Comment 1 Joe Orton 2006-06-07 09:15:32 UTC
This is on x86_64?  --enable-nonportable-atomics shouldn't make a difference on
that platform.  What compiler flags did you use? Does this go away if use
prefork rather than worker? You are sure that these segfaults are happening
*only* in those two functions? 

Some things to try:

- reconfigure and rebuild passing CFLAGS="-g -O0" to configure; makes debugging
more reliable, might rule out compiler issues
- try prefork
- try a fresh build with --enable-pool-debug

Comment 2 Paul Lindner 2006-06-07 12:47:35 UTC
Thanks for the response.  We don't use prefork since worker has done so well for
us over the years, and I'd like to avoid increasing the memory footprint on
these servers.

So far all the cores die in these two functions.  We get about 10-12 hits on
this per day.

CFLAGS is set to -g, (verified by checking config.status)  Our original build
used CFLAGS set by rpmbuild, which was more aggressive.  We can certainly try
-O0, but it seems to me that this is a memory corruption bug, not a gcc 4.1 error.

What do I look for when adding --enable-pool-debug ?  Log messages?
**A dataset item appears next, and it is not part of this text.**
DFT results

the NCO⁻ + SiCl₂ fragmentation channel in DEA to gaseous SiCl₂(NCO) was studied in r2SCAN-D4//ωB97X-D3(BJ) (remark: not checked against measurements), where its thermochemical threshold at 0 K equals 0.01 eV. Within r2SCAN ΔSCF, C on Si's site next to interstitial O in diamond cubic Si (Fd-3m) (charge 0, atom: Si with 1 O at 1.61 Å, 1 C at 1.95 Å and 2 Si at 2.39 Å, 1.6 Å from the defect) (remark: such values missed their lab check; one k-point can split like atoms by about 0.3 eV; the frozen core may make Si's shifts 10 to 20% too large) is found to have a Si 2p core-level shift relative to the perfect crystal of 1.21 eV, an initial-state contribution to the Si 2p core-level shift relative to the perfect crystal of 0.83 eV and a final-state term of the Si 2p CLS (referenced to the defect-free bulk) of 0.38 eV. gaseous TiCpMe2 (name: (cyclopentadienyl)dimethyltitanium) was studied in binary-encounter-Bethe (BEB) theory on Hartree-Fock orbitals with an ωB97M-V threshold (remark: not checked against measurements; Hartree-Fock's electronic state may differ from DFT's), where its peak electron-impact TICS equals 21.2 Å² and its E(σ_max) for electron-impact ionization equals 71 eV. Within r²SCAN, vacancy-mediated Ru diffusion in NbN (P6̄m2) (Nb sublattice, paired with V_Nb, rich limits at the elemental references or the onset of spontaneous vacancy formation, other compounds not considered) (remark: this method missed its lab check; diffusion in real samples may be far faster) is found to have an E_a for diffusion, equilibrium c_v, Nb-rich of 5.72 eV and an E_a for diffusion, equilibrium c_v, N-rich of 3.06 eV. scission of surface-bound Ru(PF₂)₂(PF₃) into surface-bound Ru(PF₂)(PF₃) and PF₂ on Ru(0001) was studied in harmonic transition-state theory on r2SCAN+rVV10//rev-vdW-DF2 (remark: the same calculation in rev-vdW-DF2 missed its lab check on barriers), where its log₁₀(k_−1/s⁻¹), reverse step, per site with θ = 1 for each reacting adsorbate, T = 300 °C equals 6.2. B in place of one Si atom 0.3 Å below the Si-terminated C49-TiSi2(021) surface (axes a < c < b, B relaxes off the site) was studied in rev-vdW-DF2 (remark: this method missed its lab check on pure metals; the real surface would probably be partly covered by its own adatoms), where its substitution energy of B for Si (B referenced to gas-phase BH₃ minus 3/2 H₂, Si to solid Si) equals 0.20 eV and its energy of segregation from the corresponding site 5.1 Å deep to this site (negative if favorable) equals -0.04 eV. Within HSE06 on r2SCAN geometries, an O atom (bonded to 3 In and 1 Zn at 1.99 to 2.20 Å) in amorphous indium zinc oxide with an atomic In:Zn ratio of 2:1 (quenched, defect-free, sample ID 1) (remark: such values missed their lab check; a learned potential made the glass) is found to have a NQCC C_Q for ¹⁷O of 1.83 MHz. Within transition-state theory on r2SCAN+rVV10, the reaction N-H* + HfCp(NMe2)3 → N-Hf(C5H5)(NMe2)2* + HNMe2 (HfCp(NMe2)3 = (cyclopentadienyl)tris(dimethylamido)hafnium) at a full inhibitor layer of 2,2,6,6-tetramethyl-3,5-heptanedione (enol) (bound by Hthd + NH2* → C11H19O2* + NH3; 1.7 per nm²) on a-Si₃N₄ slab terminated by NH₂ (4.3 nm⁻²) and NH (4.3 nm⁻²) (1.16 nm² periodic slab, gas held at 10 Pa) (remark: not checked against measurements; from a constrained structure, not a true saddle; its edge-sharing tetrahedra may be unusually reactive; one patch of a glass that a learned potential made; the final products' energy is unknown; the slab has a lower form; with estimated vibrations) is found to have a log10(net TOF / s⁻¹) at 150 °C, without competing reactions of -81.9, a log10(net TOF / s⁻¹) at 250 °C, without competing reactions of -67.1 and a log10(net TOF / s⁻¹) at 350 °C, without competing reactions of -57.0. Within scalar-relativistic MP2, an isolated pair of neutral Y and Sn atoms (lowest electronic state found, head-on collision, by centre-of-mass energy) (remark: not checked against measurements) is found to have a minimum interatomic separation R_min in a collision at 1000 eV of 0.696 Å and a minimum interatomic separation R_min in a collision at 3000 eV of 0.4903 Å. the gas-phase EI fragmentation pathway MnI₂ + e⁻ → MnI + I⁺ + 2e⁻ was studied in B2GP-PLYP-D3(BJ)//ωB97X-D3(BJ) (remark: not checked against measurements; includes a large, rough spin-orbit shift), where its thermochemical threshold at 0 K equals 13.52 eV. Within r2SCAN+rVV10 on r2SCAN geometries, an extra Rh atom in amorphous HfO2 (charge 0, mean over cells' lowest sites) (remark: not checked against measurements; a learned potential made the glass; the glass settled further in some cells) is found to have an E_sol vs. bulk Rh of 2.16 eV and an incorporation energy relative to an isolated Rh atom of -3.63 eV. Within PBEsol (partly with r2SCAN force constants) + T-matrix and Boltzmann transport, interstitial H in AlSb (F-43m) (charge -1, no free-carrier scattering) (remark: the same calculation in r2SCAN missed its lab check on dopants that give free carriers; the defect's scattering is probably a little low) is found to have a critical defect concentration for a 10% drop in κ_L at 300 K of 1e+19 per cm³ and a critical defect concentration for a 50% drop in κ_L at 300 K of 1.5e+20 per cm³. the reaction Rh(cod)(Cp)* → Rh(cyclo[CCHCHCHCH])(cod)* + H* on Rh(111) precovered with 3.8 NH per nm² (1.57 nm² cell, cod: 1,5-cyclooctadiene) was studied in rev-vdW-DF2 (remark: this method missed its lab check on clean surfaces' barriers; it binds differently on the clean surface), where its transition-state energy relative to that on the clean surface, both referenced to the gas phase equals 0.30 eV. An O atom (bonded to 1 Ga and 2 Zn; 3.22 Å from the defect) at an O vacancy holding one H (charge -1; as H on metal; the missing O was bonded to 2 Ga and 1 Zn; nearest metals Ga at 1.4 Å, Zn at 1.5 Å, Ga at 2.1 Å, Zn at 3.1 Å and Ga at 3.3 Å) in amorphous Ga-Zn oxide (Ga:Zn = 2:1) was studied in HSE06 on r2SCAN geometries (remark: such values missed their lab check; a learned potential made the glass; metals trap two of the electrons, and in HSE06 such forms are almost never as stable as charge +1), where its NQCC C_Q for ¹⁷O equals 5.45 MHz. Within DD-RSH-CAM, a Bi dopant on an Al site in 2H-AlN (remark: spin-orbit coupling matters here, and is left out; a charge may not be stable) is found to have an E(-3/-4) - E_VBM of 6.35 eV and an E_CBM - E(-3/-4) of 0.04 eV. Within r2SCAN+rVV10, layer-doped Pca21 ZrO₂ (Y cation fraction 6.25%, adjacent cation planes parallel to the ab plane filled in succession, charge compensated by vacancies on 1.56% of the O sublattice) (mechanically free, Zr₃₀Y₂O₆₃ cell, lowest of the unconstrained pathways found for reversing the polarization of 32 formula units) (remark: not checked against measurements) is found to have a ferroelectric switching energy barrier of 15.2 meV per formula unit. the gas-phase reaction TiCl3(OtBu) → TiCl3 + OtBu was studied in a collision-limit estimate on ωB97M-V//PBE0-D3(BJ) (remark: not checked against measurements; unsure, as CCSD(T) disagrees), where its log₁₀ of the upper-bound high-pressure-limit rate coefficient in s⁻¹ at 200 °C equals -23.8, its log₁₀ of the upper-bound high-pressure-limit rate coefficient in s⁻¹ at 300 °C equals -16.3 and its log₁₀ of the upper-bound high-pressure-limit rate coefficient in s⁻¹ at 400 °C equals -11.1. L12 NbRh₃ (r2SCAN-relaxed structure) was studied in r2SCAN with spin–orbit coupling + Boltzmann transport with a constant mean free path (remark: the same calculation in r2SCAN missed its lab check), where its ordinary Hall coefficient R_0 in the weak-field limit at 295 K (negative for electron-like carriers) equals 0.964 ×10⁻¹⁰ m³/C. one Cu adatom on free-standing monolayer h-BN with a four-atom hole (one N and its three neighbours) whose 6 rim atoms are replaced by O was studied in RPBE on r2SCAN+rVV10 geometries (remark: the same calculation in r2SCAN+rVV10 missed its lab check), where its E_b at the lowest-energy site, relative to the free atom (positive = bound) equals -0.22 eV, its saddle-point energy for passing through, measured from the free-atom limit equals 0.94 eV, its ΔE at the most stable site, relative to an adatom on the defect-free sheet equals 0.10 eV and its ΔE_TS for passing through the sheet (ref. adatom on pristine sheet) equals 0.82 eV. the gas-phase dissociation SiH3(Me-amd) → SiH2(Me-amd) + H (Me-amd: N,N'-dimethylacetamidinato) was studied in B2GP-PLYP-D3(BJ)//ωB97X-D3(BJ) (remark: not checked against measurements), where its bond dissociation energy at 0 K equals 3.80 eV. Within ωB97M-V//PBE0-D3(BJ), the gas-phase reaction GaMe2(NHEt) → GaMe2(NH2) + C2H4 (remark: not checked against measurements; a lower saddle may have been missed) is found to have a one-step enthalpic barrier at 298 K of 288.3 kJ/mol, an activation Gibbs energy ΔG‡ at 298 K and 1 bar for a single step of 287 kJ/mol, an activation Gibbs energy ΔG‡ at 500 K and 1 bar for a single step of 286 kJ/mol and an activation Gibbs energy ΔG‡ at 700 K and 1 bar for a single step of 286 kJ/mol. Within r²SCAN, a native Ru interstitial in RuAl (Pm3̄m) (remark: not checked against measurements; uses lower magnetic states in which it wasn't relaxed) is found to have an activation volume for migration of 0.1 Å^3, an effective attempt frequency ν* from the Vineyard formula of 5.6 THz and an imaginary mode frequency at the transition state (absolute value) of 1.2 THz. rocksalt-phase AlN, O on 6.25% of anion sites, compensating cation vacancies on 2.08% of cation sites (Al₄₇N₄₅O₃ supercell, cell shape and volume relaxed to zero stress) was studied in LDA (remark: not checked against measurements), where its a equals 4.007 Å. the elementary step SiBr₂N(CH₃)₂* + * → N(CH₃)₂* + SiBr₂* on Si-terminated NbSi₂(101̄2) was studied in RPBE//rev-vdW-DF2 (remark: not checked against measurements), where its ΔE_rxn (species adsorbed separately) equals 0.16 eV.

Here's the exact build recipe we use for Apache 2.2.2, pretty straightforward:

CFLAGS := -g

.....

httpd-2.2.2:
        test -f $@.tar.bz2 || wget -c
http://archive.apache.org/dist/httpd/$@.tar.bz2
        tar xjf $@.tar.bz2
        cd $@; env CFLAGS="$(CFLAGS)" ./configure  \
        --enable-nonportable-atomics --enable-access \
        --enable-actions             --enable-alias \
        --enable-asis                --enable-auth \
        --disable-autoindex          --disable-cgi \
        --disable-cgid               --enable-auth-digest\
        --disable-dav                --disable-dav-fs\
        --enable-deflate             --enable-dir\
        --enable-env                 --enable-headers\
        --disable-imap               --enable-include \
        --enable-log-config          --enable-logio\
        --enable-log-forensic        --enable-mime \
        --enable-negotiation         --enable-proxy \
        --enable-proxy-http          --enable-rewrite \
        --enable-setenvif            --enable-status \
        --disable-suexec             --disable-userdir\                   
        --disable-vhost-alias        --enable-ssl=static \
        --enable-so                  --enable-cache\
        --enable-file-cache          --enable-disk-cache\
        --enable-mem-cache           --enable-expires\
        --enable-exception-hook      --with-mpm=worker \
        --prefix=$(INSTDIR)\
        --with-berkeley-db \
        --with-dbm=db4\
        --with-program-name=httpd2
        cd $@; make
        cd $@; make install
Comment 3 Joe Orton 2006-06-07 13:00:29 UTC
I mention -O0 not only to help eliminate compiler optimisation issues but also
to make the core dumps easier to debug.

If you build with --enable-pool-debug you can then run with

 export MALLOC_CHECK_=2

to get glibc to use a more paranoid malloc - this is often useful for tracking
down memory corruption issues.
Comment 4 Joe Orton 2007-10-11 06:22:41 UTC
I recently worked with a user to track down an issue with identical backtraces -
the root cause was PR 36780; (optimistically?) marking as a duplicate.

*** This bug has been marked as a duplicate of 36780 ***